**Exercise objective**.
Three statements about the web page on end-to-end and modular deep learning follow. For each one, say yes or no according to whether it agrees with the page, and quote the words that decide it. (a) In the end-to-end approach, the output of the system is an abstract representation of the scene. (b) In the modular approach, each module could be trained and tested separately. (c) Drago Anguelov says it is already clear that a fully end-to-end learned system is better.

**Passage provided**.
*** Begin section ***
Rest in pieces: end-to-end vs modular deep learning
🚗 How do you program self-driving cars, end-to-end vs modular deep learning, neural networks are software systems
How do you program self-driving cars?
Deep learning is probably part of the answer, but how do you do it?
End-to-end neural network
One approach is to use one big neural network. We call this type of system “end-to-end” deep learning.
➡️ The input of the system are the video streams from the cameras and the data from other sensors in the car.
⬅️ The output of the system are driving decisions.
Everything in between happens in one big neural network.
Andrej Karpathy, who used to lead the self-driving research team at Tesla, explains how their self-driving stack went from a lot of hand-written C++ logic to a progressively bigger and bigger neural net:
The plan from the start was for the neural net to “eat through the stack”. I believe in this approach. I think that in say 10 years, the end-to-end system at Tesla will just be one neural net. The video is streaming in and commands come out.
(transcript edited for brevity)
Modular deep learning systems
Another approach would be to break the system up into pieces.
For example, one component could analyse sensor data and output abstract representation of the scene. Another component could then make driving decisions based on it.
Both components could be neural networks, the point is that there would be well-defined boundaries between them. Each module could be separately trained and tested.
Here's an interview with Drago Anguelov, head of research at Waymo:
The trend has been larger and larger neural nets. Doing more and more, potentially going from neural nets in narrow scope to neural nets in wider scopes.
There is no clarity if a fully end-to-end learned system is actually better. There are trade-offs between different extremes. Whether the answer is several large modules or a single end-to-end thing, I think it's an open question.
Conclusion
The human brain is the original neural network. When we drive, our brain acts as an end-to-end system. It takes the signals from our senses and is steering the car in response. So, intuitively, it should be possible to train an end-to-end neural network for driving.
That said, neural networks are software systems.
There are powerful reasons for which complex software is split into pieces. Smaller modules are easier to test. When they misbehave, they are easier to debug.
For something as important as driving cars, I’d guess that the advantages of testability and explainability will lead to systems that are modular. Let’s check back on this in 10 years :).
Postcard from Paris
All the drivers on the streets of Paris remain human, for now 🤖.
Stay warm,
– Przemek
*** End section ***
**Source data**.
*** Begin section ***
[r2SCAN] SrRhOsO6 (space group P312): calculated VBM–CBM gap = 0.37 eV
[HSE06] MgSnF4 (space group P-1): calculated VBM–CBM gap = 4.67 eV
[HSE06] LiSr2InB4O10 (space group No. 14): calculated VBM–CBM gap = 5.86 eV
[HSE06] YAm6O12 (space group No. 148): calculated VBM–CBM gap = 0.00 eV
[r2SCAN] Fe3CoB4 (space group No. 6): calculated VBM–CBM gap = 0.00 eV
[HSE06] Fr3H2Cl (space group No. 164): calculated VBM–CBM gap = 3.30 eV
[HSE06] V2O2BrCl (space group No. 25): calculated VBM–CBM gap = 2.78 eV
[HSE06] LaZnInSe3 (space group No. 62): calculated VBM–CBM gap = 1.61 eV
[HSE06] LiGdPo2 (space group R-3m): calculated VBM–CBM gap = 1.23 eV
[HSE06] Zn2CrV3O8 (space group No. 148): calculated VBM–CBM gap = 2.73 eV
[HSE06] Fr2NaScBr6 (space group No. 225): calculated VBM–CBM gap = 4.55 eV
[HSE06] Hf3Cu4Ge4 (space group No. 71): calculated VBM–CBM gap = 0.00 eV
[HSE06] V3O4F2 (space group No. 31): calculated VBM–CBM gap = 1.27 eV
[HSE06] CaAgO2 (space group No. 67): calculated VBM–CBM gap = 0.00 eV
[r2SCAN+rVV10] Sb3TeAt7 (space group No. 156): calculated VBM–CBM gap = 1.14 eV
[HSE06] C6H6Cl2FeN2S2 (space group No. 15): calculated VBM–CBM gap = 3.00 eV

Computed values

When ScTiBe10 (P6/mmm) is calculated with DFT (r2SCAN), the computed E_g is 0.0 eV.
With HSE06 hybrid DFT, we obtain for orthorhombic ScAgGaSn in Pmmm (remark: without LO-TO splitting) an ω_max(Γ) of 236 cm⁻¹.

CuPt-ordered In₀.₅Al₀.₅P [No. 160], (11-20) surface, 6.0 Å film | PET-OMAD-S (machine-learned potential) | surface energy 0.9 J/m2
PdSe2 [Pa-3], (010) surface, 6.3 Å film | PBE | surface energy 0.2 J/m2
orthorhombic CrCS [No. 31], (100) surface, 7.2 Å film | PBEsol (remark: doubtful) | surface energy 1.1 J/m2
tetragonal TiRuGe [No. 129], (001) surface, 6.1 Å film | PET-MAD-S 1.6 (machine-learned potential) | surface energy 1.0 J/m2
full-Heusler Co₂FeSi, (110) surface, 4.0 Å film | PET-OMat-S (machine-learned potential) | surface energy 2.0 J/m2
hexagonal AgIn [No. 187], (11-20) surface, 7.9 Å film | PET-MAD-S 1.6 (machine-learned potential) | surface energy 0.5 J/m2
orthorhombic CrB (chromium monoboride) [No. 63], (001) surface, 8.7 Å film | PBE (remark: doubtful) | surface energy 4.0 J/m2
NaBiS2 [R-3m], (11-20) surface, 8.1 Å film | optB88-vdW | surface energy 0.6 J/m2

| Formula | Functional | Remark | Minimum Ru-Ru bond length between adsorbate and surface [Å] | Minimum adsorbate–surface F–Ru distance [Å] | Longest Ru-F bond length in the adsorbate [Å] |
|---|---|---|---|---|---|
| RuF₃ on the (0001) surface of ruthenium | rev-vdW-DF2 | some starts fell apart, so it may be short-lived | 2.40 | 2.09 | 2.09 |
*** End section ***
*** Begin section ***
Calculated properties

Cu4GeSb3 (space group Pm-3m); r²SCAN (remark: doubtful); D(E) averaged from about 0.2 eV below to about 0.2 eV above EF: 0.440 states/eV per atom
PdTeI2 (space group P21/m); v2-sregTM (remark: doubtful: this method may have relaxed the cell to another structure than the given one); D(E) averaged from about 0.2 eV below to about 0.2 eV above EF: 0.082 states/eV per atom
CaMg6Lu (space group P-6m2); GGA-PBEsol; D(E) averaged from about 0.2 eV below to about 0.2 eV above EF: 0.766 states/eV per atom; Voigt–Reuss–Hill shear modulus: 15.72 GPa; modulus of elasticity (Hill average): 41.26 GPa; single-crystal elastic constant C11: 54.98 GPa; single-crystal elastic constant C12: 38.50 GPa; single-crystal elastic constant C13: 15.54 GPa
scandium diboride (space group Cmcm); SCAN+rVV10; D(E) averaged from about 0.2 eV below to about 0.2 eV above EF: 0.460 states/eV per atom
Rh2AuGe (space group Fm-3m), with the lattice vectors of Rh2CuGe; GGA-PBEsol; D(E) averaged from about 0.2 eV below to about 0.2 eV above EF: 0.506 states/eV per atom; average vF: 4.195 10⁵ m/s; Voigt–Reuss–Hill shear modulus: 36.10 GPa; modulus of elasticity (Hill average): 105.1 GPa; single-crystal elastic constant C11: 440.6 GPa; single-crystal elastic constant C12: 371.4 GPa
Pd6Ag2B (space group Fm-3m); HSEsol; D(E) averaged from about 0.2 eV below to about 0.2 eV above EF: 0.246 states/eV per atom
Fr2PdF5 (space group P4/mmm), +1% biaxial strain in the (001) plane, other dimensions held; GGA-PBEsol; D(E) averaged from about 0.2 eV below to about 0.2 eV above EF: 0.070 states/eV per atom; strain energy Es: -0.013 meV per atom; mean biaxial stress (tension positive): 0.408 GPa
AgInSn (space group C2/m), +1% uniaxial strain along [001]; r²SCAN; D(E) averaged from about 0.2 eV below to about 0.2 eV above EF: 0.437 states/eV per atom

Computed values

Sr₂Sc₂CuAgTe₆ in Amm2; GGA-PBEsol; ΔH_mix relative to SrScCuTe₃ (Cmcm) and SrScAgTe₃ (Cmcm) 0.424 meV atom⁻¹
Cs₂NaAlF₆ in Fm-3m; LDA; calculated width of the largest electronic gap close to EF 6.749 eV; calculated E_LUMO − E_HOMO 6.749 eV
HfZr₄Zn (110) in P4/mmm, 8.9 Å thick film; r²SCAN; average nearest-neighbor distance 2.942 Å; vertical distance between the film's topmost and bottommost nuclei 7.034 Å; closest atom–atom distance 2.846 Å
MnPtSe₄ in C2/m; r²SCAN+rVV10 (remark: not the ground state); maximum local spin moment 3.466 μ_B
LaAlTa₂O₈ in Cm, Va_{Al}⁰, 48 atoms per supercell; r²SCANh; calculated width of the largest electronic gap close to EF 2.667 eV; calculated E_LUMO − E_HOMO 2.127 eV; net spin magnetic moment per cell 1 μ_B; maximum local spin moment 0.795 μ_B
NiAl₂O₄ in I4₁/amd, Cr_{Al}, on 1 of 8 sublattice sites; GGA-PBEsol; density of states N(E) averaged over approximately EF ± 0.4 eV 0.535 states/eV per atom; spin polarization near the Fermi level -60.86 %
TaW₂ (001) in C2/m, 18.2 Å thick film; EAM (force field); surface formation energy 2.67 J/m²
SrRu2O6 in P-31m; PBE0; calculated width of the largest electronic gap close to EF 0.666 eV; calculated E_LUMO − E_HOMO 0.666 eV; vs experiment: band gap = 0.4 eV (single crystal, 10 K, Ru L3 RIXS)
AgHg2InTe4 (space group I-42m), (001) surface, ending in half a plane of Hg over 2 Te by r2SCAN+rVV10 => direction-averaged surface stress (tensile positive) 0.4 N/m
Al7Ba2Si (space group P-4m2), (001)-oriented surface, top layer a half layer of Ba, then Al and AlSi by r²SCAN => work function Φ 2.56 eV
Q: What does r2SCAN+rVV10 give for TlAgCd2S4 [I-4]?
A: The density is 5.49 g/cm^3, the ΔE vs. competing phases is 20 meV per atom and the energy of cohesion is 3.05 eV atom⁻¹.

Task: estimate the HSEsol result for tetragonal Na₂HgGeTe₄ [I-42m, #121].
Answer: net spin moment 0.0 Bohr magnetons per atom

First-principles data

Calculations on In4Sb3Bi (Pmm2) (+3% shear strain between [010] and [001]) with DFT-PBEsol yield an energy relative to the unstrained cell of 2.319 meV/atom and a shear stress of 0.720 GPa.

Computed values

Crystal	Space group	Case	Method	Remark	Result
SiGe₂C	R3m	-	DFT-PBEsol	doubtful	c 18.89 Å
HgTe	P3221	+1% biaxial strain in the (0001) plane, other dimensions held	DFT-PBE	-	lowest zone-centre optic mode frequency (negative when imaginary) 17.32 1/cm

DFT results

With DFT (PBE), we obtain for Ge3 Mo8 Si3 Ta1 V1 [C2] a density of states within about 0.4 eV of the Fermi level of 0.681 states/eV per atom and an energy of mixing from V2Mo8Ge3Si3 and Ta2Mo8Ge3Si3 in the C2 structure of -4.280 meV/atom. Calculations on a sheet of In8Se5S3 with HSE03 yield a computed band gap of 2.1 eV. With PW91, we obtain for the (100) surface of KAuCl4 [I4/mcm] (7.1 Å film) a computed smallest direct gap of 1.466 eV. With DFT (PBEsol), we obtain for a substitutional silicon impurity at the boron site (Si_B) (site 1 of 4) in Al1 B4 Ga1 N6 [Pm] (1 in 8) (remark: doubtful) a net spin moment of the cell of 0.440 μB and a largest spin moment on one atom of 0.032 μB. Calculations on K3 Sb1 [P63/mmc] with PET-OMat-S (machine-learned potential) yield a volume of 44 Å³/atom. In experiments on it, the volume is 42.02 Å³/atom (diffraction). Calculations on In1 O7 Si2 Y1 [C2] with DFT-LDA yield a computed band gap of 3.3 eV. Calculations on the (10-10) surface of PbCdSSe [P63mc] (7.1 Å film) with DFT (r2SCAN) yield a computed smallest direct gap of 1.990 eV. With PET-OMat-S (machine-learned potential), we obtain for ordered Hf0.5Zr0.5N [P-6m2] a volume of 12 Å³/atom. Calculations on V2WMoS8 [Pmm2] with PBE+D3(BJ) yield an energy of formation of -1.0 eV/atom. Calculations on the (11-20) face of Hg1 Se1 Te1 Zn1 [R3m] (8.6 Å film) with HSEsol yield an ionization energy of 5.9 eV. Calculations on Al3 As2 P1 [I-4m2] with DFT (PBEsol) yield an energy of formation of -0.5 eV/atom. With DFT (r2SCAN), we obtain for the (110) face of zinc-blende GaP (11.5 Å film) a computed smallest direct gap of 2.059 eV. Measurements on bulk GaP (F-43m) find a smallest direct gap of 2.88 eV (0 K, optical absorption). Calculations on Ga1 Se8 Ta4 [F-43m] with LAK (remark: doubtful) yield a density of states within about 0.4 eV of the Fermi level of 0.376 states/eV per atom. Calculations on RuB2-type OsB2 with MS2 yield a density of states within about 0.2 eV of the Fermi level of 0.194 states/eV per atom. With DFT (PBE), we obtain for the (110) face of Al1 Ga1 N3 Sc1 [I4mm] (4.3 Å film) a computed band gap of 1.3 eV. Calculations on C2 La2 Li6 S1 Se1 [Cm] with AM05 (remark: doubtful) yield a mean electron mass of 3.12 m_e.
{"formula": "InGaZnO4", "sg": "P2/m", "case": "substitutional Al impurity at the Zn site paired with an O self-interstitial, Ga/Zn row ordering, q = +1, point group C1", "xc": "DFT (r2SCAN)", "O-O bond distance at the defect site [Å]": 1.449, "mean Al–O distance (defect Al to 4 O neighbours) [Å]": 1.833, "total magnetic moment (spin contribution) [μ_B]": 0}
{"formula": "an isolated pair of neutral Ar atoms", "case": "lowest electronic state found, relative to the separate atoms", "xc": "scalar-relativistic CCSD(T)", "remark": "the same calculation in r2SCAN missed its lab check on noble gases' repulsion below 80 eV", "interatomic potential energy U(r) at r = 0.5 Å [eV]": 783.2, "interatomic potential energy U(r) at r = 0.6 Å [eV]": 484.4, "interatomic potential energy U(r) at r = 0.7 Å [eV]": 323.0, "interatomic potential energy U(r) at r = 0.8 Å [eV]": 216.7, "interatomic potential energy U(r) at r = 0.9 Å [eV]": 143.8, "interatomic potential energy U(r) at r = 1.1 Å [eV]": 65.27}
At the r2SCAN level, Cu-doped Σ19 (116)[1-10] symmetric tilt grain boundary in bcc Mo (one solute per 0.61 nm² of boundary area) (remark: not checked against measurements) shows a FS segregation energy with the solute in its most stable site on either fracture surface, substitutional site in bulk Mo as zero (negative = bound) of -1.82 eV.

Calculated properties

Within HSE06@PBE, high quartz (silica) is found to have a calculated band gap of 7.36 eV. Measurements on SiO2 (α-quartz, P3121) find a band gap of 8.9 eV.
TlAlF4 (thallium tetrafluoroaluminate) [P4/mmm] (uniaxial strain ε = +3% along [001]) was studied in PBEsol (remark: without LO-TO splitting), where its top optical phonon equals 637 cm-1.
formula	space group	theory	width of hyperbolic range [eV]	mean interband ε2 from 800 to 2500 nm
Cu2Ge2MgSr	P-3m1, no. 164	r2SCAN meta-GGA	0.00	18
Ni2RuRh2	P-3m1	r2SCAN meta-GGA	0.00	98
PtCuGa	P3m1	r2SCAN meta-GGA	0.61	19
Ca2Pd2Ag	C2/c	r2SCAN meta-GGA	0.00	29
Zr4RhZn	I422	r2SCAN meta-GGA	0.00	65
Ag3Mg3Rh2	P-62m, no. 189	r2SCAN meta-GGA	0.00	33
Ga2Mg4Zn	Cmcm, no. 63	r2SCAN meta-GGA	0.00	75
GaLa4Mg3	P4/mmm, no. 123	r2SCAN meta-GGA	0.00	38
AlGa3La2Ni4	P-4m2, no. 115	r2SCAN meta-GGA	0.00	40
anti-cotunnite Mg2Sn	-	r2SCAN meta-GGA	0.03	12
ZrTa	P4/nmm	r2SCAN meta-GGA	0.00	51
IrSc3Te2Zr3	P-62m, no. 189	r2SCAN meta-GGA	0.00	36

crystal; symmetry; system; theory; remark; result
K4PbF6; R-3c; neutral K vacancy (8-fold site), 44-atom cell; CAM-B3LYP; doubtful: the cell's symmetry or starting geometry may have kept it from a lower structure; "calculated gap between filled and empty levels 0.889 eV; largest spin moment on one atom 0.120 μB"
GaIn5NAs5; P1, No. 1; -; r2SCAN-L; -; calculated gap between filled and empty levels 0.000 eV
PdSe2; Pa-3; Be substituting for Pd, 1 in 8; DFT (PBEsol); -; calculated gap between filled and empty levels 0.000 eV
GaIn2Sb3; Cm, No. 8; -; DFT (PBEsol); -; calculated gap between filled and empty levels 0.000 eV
*** End section ***
*** Begin section ***
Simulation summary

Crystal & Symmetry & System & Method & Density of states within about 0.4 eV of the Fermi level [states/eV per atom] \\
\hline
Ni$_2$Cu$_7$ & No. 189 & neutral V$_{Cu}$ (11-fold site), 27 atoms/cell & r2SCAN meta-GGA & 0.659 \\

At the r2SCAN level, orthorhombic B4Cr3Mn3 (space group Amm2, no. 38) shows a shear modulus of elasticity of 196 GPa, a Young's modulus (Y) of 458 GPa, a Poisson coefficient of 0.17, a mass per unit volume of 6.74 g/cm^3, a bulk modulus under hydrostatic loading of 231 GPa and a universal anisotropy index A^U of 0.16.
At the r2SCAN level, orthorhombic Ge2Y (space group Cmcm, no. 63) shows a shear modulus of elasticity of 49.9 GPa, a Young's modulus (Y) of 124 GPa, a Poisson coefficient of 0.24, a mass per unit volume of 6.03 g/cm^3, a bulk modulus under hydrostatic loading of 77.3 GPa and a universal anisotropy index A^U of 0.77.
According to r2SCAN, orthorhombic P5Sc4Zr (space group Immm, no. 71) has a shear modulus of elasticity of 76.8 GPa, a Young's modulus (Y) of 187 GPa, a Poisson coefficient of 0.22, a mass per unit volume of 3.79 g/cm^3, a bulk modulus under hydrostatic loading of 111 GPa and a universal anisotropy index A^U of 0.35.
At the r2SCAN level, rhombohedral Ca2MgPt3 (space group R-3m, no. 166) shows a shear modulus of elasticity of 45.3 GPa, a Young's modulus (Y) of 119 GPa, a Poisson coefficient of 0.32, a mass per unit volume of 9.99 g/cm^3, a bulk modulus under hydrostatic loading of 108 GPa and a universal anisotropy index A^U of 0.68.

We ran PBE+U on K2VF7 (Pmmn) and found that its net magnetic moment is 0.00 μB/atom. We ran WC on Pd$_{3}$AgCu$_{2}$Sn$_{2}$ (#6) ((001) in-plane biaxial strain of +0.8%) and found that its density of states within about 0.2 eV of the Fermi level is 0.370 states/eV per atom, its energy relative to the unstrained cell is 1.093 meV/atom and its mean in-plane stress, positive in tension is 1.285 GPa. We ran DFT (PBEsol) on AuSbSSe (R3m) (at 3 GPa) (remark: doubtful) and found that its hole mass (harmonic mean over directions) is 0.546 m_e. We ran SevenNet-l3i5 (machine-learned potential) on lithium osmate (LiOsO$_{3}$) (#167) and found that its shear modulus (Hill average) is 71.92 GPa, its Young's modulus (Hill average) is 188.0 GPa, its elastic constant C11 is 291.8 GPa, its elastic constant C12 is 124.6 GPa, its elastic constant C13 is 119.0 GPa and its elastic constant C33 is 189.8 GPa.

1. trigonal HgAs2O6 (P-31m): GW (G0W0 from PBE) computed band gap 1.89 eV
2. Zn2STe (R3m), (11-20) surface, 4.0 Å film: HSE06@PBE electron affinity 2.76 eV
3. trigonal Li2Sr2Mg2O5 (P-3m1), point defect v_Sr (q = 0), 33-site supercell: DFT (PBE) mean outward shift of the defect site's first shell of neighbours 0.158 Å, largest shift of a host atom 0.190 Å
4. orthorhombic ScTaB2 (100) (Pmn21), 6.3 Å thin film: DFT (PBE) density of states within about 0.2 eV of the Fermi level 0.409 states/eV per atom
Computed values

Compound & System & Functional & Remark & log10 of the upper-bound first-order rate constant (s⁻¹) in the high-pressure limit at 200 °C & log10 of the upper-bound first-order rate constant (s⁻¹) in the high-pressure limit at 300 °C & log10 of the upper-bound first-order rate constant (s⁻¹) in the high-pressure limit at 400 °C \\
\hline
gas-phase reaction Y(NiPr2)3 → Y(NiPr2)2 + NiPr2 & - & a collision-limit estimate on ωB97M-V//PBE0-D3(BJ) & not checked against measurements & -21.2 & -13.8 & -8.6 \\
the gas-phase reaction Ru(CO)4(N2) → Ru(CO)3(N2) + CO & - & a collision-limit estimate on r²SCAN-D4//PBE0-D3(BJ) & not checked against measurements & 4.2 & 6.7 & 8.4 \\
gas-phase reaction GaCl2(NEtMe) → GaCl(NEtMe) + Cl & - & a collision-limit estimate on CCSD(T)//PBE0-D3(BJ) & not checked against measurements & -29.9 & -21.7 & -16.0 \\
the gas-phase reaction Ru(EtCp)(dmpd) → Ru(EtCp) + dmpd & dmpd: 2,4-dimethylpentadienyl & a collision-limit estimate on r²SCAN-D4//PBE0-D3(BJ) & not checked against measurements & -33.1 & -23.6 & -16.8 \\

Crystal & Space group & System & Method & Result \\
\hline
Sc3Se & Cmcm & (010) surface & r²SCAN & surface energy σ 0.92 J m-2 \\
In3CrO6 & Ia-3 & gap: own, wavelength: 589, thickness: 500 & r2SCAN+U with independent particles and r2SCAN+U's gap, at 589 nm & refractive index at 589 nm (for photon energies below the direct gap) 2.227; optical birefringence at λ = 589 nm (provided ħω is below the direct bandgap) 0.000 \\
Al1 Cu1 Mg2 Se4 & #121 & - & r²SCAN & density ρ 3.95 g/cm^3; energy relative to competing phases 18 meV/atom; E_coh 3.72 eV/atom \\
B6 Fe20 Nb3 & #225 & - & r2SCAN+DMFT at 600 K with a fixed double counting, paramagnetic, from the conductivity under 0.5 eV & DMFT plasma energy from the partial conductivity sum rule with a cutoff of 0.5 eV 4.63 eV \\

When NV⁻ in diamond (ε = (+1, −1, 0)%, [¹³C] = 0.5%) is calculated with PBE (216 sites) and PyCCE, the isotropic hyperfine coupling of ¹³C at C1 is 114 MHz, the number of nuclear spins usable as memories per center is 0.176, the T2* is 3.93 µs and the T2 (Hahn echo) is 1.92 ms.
*** End section ***
**Answer for this exercise**.
(a) No: "The output of the system are driving decisions."
(b) Yes: "Each module could be separately trained and tested."
(c) No: "There is no clarity if a fully end-to-end learned system is actually better."